**Problem to work on:**
From the first line of the data below through the line holding "PbZrF6 (Cmme), relaxed in r2SCAN", write out each line exactly as it stands.
★ ★ ★ ★ ★ ★ ★
Relaxed structures: PbZrF6

In PbZrF6, every Pb atom was replaced by Ge or Cd. Each began in the structure of PbZrF6, and the atoms and the lattice relaxed within its symmetry.

PbZrF6 (Cmme), relaxed in r2SCAN (VASP):
{"group": "Cmme", "cell": {"a": 7.537, "b": 11.239, "c": 5.319}, "sites": [["F", "8m", 0, 0.0694, 0.837], ["F", "16o", 0.1871, 0.1285, 0.2561], ["Pb", "4g", 0, 0.25, 0.534], ["Zr", "4a", 0.25, 0, 0]]}

PbZrF6 (Cmme), relaxed in PBEsol (VASP):
{"group": "Cmme", "cell": {"a": 7.518, "b": 11.114, "c": 5.355}, "sites": [["F", "8m", 0, 0.0722, 0.8427], ["F", "16o", 0.1877, 0.1278, 0.2577], ["Pb", "4g", 0, 0.25, 0.5315], ["Zr", "4a", 0.25, 0, 0]]}

GeZrF6 (Cmme), unstable to distortion according to a learned potential, relaxed in PBEsol (VASP):
{"group": "Cmme", "cell": {"a": 7.258, "b": 10.946, "c": 5.397}, "sites": [["F", "8m", 0, 0.072, 0.838], ["F", "16o", 0.1782, 0.1332, 0.2534], ["Ge", "4g", 0, 0.25, 0.4363], ["Zr", "4a", 0.25, 0, 0]]}

CdZrF6 (Cmme), unstable to distortion according to a learned potential, relaxed in PBEsol (VASP):
{"group": "Cmme", "cell": {"a": 7.523, "b": 10.41, "c": 5.116}, "sites": [["Cd", "4g", 0, 0.25, 0.5324], ["F", "8m", 0, 0.0877, 0.8391], ["F", "16o", 0.1796, 0.1283, 0.2734], ["Zr", "4a", 0.25, 0, 0]]}

CdZrF6 (Cmme), held on the lattice of PbZrF6, relaxed in r2SCAN (VASP):
{"group": "Cmme", "cell": {"a": 7.536, "b": 11.243, "c": 5.316}, "sites": [["Cd", "4g", 0, 0.25, 0.4872], ["F", "8m", 0, 0.0774, 0.8384], ["F", "16o", 0.1829, 0.1272, 0.2628], ["Zr", "4a", 0.25, 0, 0]]}

CdZrF6 (Cmme), held on the lattice of PbZrF6, relaxed in PBEsol (VASP):
{"group": "Cmme", "cell": {"a": 7.518, "b": 11.114, "c": 5.355}, "sites": [["Cd", "4g", 0, 0.25, 0.4812], ["F", "8m", 0, 0.0785, 0.8424], ["F", "16o", 0.1838, 0.1267, 0.2633], ["Zr", "4a", 0.25, 0, 0]]}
★ ★ ★ ★ ★ ★ ★
**Result of this exercise:**
Relaxed structures: PbZrF6

In PbZrF6, every Pb atom was replaced by Ge or Cd. Each began in the structure of PbZrF6, and the atoms and the lattice relaxed within its symmetry.

PbZrF6 (Cmme), relaxed in r2SCAN (VASP):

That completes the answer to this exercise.